*Exercise prompt*
Beginning with the line where "splitting & 207 & - \\" appears, retype every remaining line of the data below, both the first and last included.

*Data to process*

Crystal & Symmetry & Case & Method & Remark & Highest phonon wavenumber at q = 0 (without LO–TO splitting) [1/cm] & measured \\
\hline
AgCuC$_{2}$ & C2/m, #12 & - & DFT-PBEsol & without LO-TO splitting & 528 & - \\
ZnGeTeO$_{6}$ & P312, #149 & - & DFT-r2SCAN & without LO-TO splitting & 710 & - \\
HfSn$_{2}$Te$_{6}$ & P-3m1, #164 & biaxially strained by +2% in the (0001) plane, cell otherwise fixed & rVV10 & without LO-TO splitting & 156 & - \\
BaScGeF & P4/nmm, #129 & (110) plane strained biaxially by -1% & DFT-r2SCAN & without LO-TO splitting & 261 & - \\
Co$_{3}$Cu & I4/mmm, #139 & - & HSE03 & without LO-TO splitting & 259 & - \\
K3InNb2O8 & P-3m1 & - & DFT-PBEsol & without LO-TO splitting & 888 & - \\
HfZrMo$_{2}$Si$_{2}$ & I4mm, #107 & - & DFT-HSE06 & without LO-TO splitting & 366 & - \\
TiPdAu & I4mm, #107 & - & DFT-PBEsol & without LO-TO splitting & 218 & - \\
HfNiCuSi$_{2}$ & I-4m2, #119 & - & SevenNet-0 (machine-learned potential) & without LO-TO splitting & 534 & - \\
stannite-type Cu$_{2}$ZnSiTe$_{4}$ & - & uniaxial strain ε = -0.75% along [110] & DFT-PBEsol & without LO-TO splitting & 346 & - \\
Pb$_{7}$Ge$_{9}$ & P3m1, #156 & at the lattice parameters of Sn$_{7}$Ge$_{9}$ & DFT-PBEsol & without LO-TO splitting & 264 & - \\
Pb$_{3}$Sn$_{2}$SeTe$_{4}$ & R-3m, #166 & - & MACE-MPA-0 (machine-learned potential) & without LO-TO splitting & 141 & - \\
In3AlP2As2 & Amm2 & +1% uniaxial strain along [001] & DFT-r2SCAN & without LO-TO splitting & 360 & - \\
Ba$_{3}$Fe$_{2}$PbSe$_{9}$ & P-3m1, #164 & - & DFT-PBEsol & without LO-TO splitting & 207 & - \\
NaAl$_{2}$S$_{3}$I & Cm, #8 & (001) plane strained biaxially by -0.75% & DFT-PBEsol & without LO-TO splitting & 483 & - \\
Ca$_{2}$ZrMnO$_{6}$ & Fm-3m, #225 & at the lattice parameters of Sr$_{2}$ZrMnO$_{6}$ & DFT-r2SCAN & without LO-TO splitting & 835 & - \\
BaBi$_{2}$O$_{6}$ & P-31m, #162 & - & DFT-PBEsol & without LO-TO splitting & 554 & - \\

*Result*
Ba$_{3}$Fe$_{2}$PbSe$_{9}$ & P-3m1, #164 & - & DFT-PBEsol & without LO-TO splitting & 207 & - \\
NaAl$_{2}$S$_{3}$I & Cm, #8 & (001) plane strained biaxially by -0.75% & DFT-PBEsol & without LO-TO splitting & 483 & - \\
Ca$_{2}$ZrMnO$_{6}$ & Fm-3m, #225 & at the lattice parameters of Sr$_{2}$ZrMnO$_{6}$ & DFT-r2SCAN & without LO-TO splitting & 835 & - \\
BaBi$_{2}$O$_{6}$ & P-31m, #162 & - & DFT-PBEsol & without LO-TO splitting & 554 & - \\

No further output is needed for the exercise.